This post is our third in a series about recency, frequency, monetary (RFM) analysis, and why understanding how to leverage its concepts with data is crucial to your online business.

Suppose that you’re the co-founder of a footwear retailer, operating a wildly popular website with established partnerships with brick-and-mortar retailers. You and your CMO have used RFM analysis to develop your 2017 marketing strategy.

And so far, business is booming. You’ve established your transactional churn rate to determine when your customers are likely to not return — and have set up a massive retargeting campaign to win those customers back at the most crucial time period. You have also noticed that the most loyal repeat customers tend to order at a frequency of every 6 months, but can be convinced to return sooner with incentives like a seasonal sale. Your strategy appears to be paying off, but you and your CMO agree on a key question you both have. How can you determine whether your marketing strategy is effectively capturing the best customers? 
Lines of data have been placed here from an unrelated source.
Simulation summary

Formula	Space group	Theory	Result
MgPt$_6$Sb	Fm-3m, cubic	r2SCAN meta-GGA	volume 15.8 Å³/atom
BaLa2TeO7	P21/c	r2SCAN meta-GGA	hole mass (along b) 5.2 m_e; hole mass (at 7° from the normal to the ab plane) 5.3 m_e; hole mass (at 7° from a) 6.9 m_e
CaMg4Ir	Pmma	r2SCAN meta-GGA	electrons per atom (filled shells, Ir 5d) 8.9; band centre from the Fermi level (filled shells, Ir 5d) -2.29 eV
CeRu2Si2	I4/mmm, No. 139	r2SCAN meta-GGA	mean interband ε2 from 800 to 2500 nm 31
Y2MgInC	P4/mmm	r2SCAN meta-GGA	electrons per atom (filled shells, Y 4d) 2.0; electrons per atom (filled shells, In 5s) 1.3; band centre from the Fermi level (filled shells, In 5s) -5.43 eV; electrons per atom (filled shells, In 5p) 2.7; band centre from the Fermi level (filled shells, In 5p) -1.27 eV; electrons per atom (filled shells, C 2p) 3.7
Na3CoO3	P-1	r²SCAN+U	hole mass (along [1−11]) 3.4 m_e
Sc$_3$Ir$_2$Zn$_3$	P-62m, hexagonal	r2SCAN meta-GGA	width of hyperbolic range 0.00 eV; mean interband ε2 from 800 to 2500 nm 48
CuScSnSeS$_2$	Cmcm, orthorhombic	r2SCAN meta-GGA	distance to the next valence band 0.00 eV
Y5Al2Ge	I4/mcm	r2SCAN meta-GGA	mean Bader charge (Y) 1.32 e; mean Bader charge (Al) -2.03 e; mean Bader charge (Ge) -2.38 e
La$_3$Cu$_2$In$_3$	P-62m, hexagonal	r2SCAN meta-GGA	electrons per atom (filled shells, La 5d) 2.3; band centre from the Fermi level (filled shells, La 5d) -2.01 eV; electrons per atom (filled shells, La 4f) 0.2; band centre from the Fermi level (filled shells, La 4f) -1.39 eV; electrons per atom (filled shells, Cu 3d) 9.7; band centre from the Fermi level (filled shells, Cu 3d) -3.31 eV
Ag$_2$Rh$_3$O$_8$	C2/m, monoclinic	r2SCAN meta-GGA	states at the Fermi level per eV per atom of its element (Ag 4d) 0.48; states at the Fermi level per eV per atom of its element (Rh 4d) 0.95; states at the Fermi level per eV per atom of its element (O 2p) 0.40
Mg$_6$CrS$_8$	Fm-3m, cubic	r2SCAN meta-GGA	bulk modulus 71 GPa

Who are your best customers, anyway? It’s a simple question with a simple answer. Your best customers are the ones contributing the most revenue to your business. This attribute, the monetary value of a customer, is crucial to understanding RFM analysis.

First, let’s recap what we’ve learned from the RFM mindset so far:

  • Frequent customers create recurring revenue. As a transactional business, many of your customers will purchase at a bumpy, atypical frequency — unless you build customer loyalty. A customer base with a regular cadence is healthy, predictable, and keeps your customer acquisition cost low.
  • Frequent customers create reliable revenue. The more loyal a customer becomes, the more likely there are to remain a customer indefinitely. 
  • Recent customers are inherently more valuable customers.
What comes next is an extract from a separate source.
Simulation summary

The (001) surface plane of α-Gd₂S₃ (15.1 Å film) was studied in HSE06 hybrid DFT (remark: doubtful: it includes the strain energy of another functional's geometry), where its specific surface energy equals 1.13 J/m².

Predicting a customer’s lifetime value is a simple as assuming that each customer has a variable for R, F, and M.

  • R (recency) is a proxy for retention, i.e., will this customer continue purchasing my products in the future? 
  • F (frequency) accelerates the growth of the lifetime revenue, i.e., how quickly will this customer return to my storefront?
  • M (monetary) is the per-order value of the customer, i.e., how expensive are those purchases anyway? 
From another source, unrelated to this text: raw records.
Within r2SCAN, the uranium zirconium carbide UZr$_{2}$C$_{3}$ (space group P$\bar{3}$m1) is found to have a maximum magnetic moment on an individual atom of 0.93 Bohr magnetons, a magnetization of 0.00 T, an absolute spin polarisation at the Fermi level of 0.00 % and an energy by which FM order is favored over the best competing order of -15 meV per magnetic atom.

Within r2SCAN, the (001) surface of Li2Mo3Se4 (space group P1) is found to have a surface energy per unit area of 0.4 J/m².

the tantalum telluride Ta$_{2}$Te$_{3}$ (space group R$\bar{3}$m) was studied in r2SCAN+rVV10, where its E$_{f}$ equals -0.2 eV per atom.

the platinum copper germanide Pt$_{14}$CuGe (space group P2/m) was studied in r2SCAN, where its bulk modulus B$_{0}$ equals 255 GPa.

Within r2SCAN+rVV10, against HSE06's band edges, an yttrium dopant on a strontium site (Y$_{Sr}$) in strontium lead fluoride SrPbF$_{4}$ (space group P4/mmm) is found to have a depth of the donor charge transition level from the CBM of 0.69 eV and a distance of the deepest charge transition level from the closer band edge of 0.69 eV.

Within SCAN, two-layer pseudowollastonite (CaSiO3) (space group C2/c) is found to have a D$_{calc}$ of 2.95 g/cm3. As measured, it has a density of 2.905 g/cm³ (α, pseudowollastonite).

Within r2SCAN+U+rVV10, the (010) face of Sr$_{4}$CuO$_{8}$ (space group Cc) is found to have a VBM depth below vacuum of 4.5 eV.

Mg3Al6Si2C8 (space group P21/c) was studied in derived from HSE06, and from the study of doping limits (r2SCAN, against HSE06's band edges), where its energy span from the hole-doping limit to the electron-doping limit equals 0.14 eV.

Crystal; Symmetry; Method; Remark; Energy of mixing from Ag and Pt in the Fm-3m structure [meV/atom]
AgPt; P4/mmm; DFT-LDA; doubtful: it includes the strain energy of another functional's geometry; 57.28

Understanding monetary value

The monetary variable of RFM, to be fair, is the most straight-forward one. What’s the average order value of your customers? Truly grasping customer purchase value isn’t much complicated than this. That said, if you have access to a warehoused version of your data, you should be tracking all of the below:

  • Does AOV differ for new customers, as opposed to repeat customers? Does that average steadily increase as the customer gets older, or does it shrink?
  • Does AOV differ across segments like geographic location, customer type, or acquisition channel?

Options to take action

As in our previous posts, it’s important to recognize what about your customers’ behavior is possible to change. Average order value might be a function of the product catalog that you sell – and unless your marketing strategy utilizes add-on products and upsells as a primary means of maximizing revenue, you might want to form a strategy around increasing purchase retention or frequency.

If you customer base is sticky and loyal, however, you can aim to optimize that monetary variable. Here are some top-level approaches:

  • Incentive customers to add products to carts and increase their baskets
  • Find customers who loyally purchase one product, and attempt cross-selling a second product to them
  • Bundle individualized products together

Naturally, none of these approaches take place in a vacuum. Every customer you’ve ever served is somewhere in a spectrum of recency, frequency, and monetary activity. Understanding how you can take advantage of those customer habits starts with using data to develop your best next move.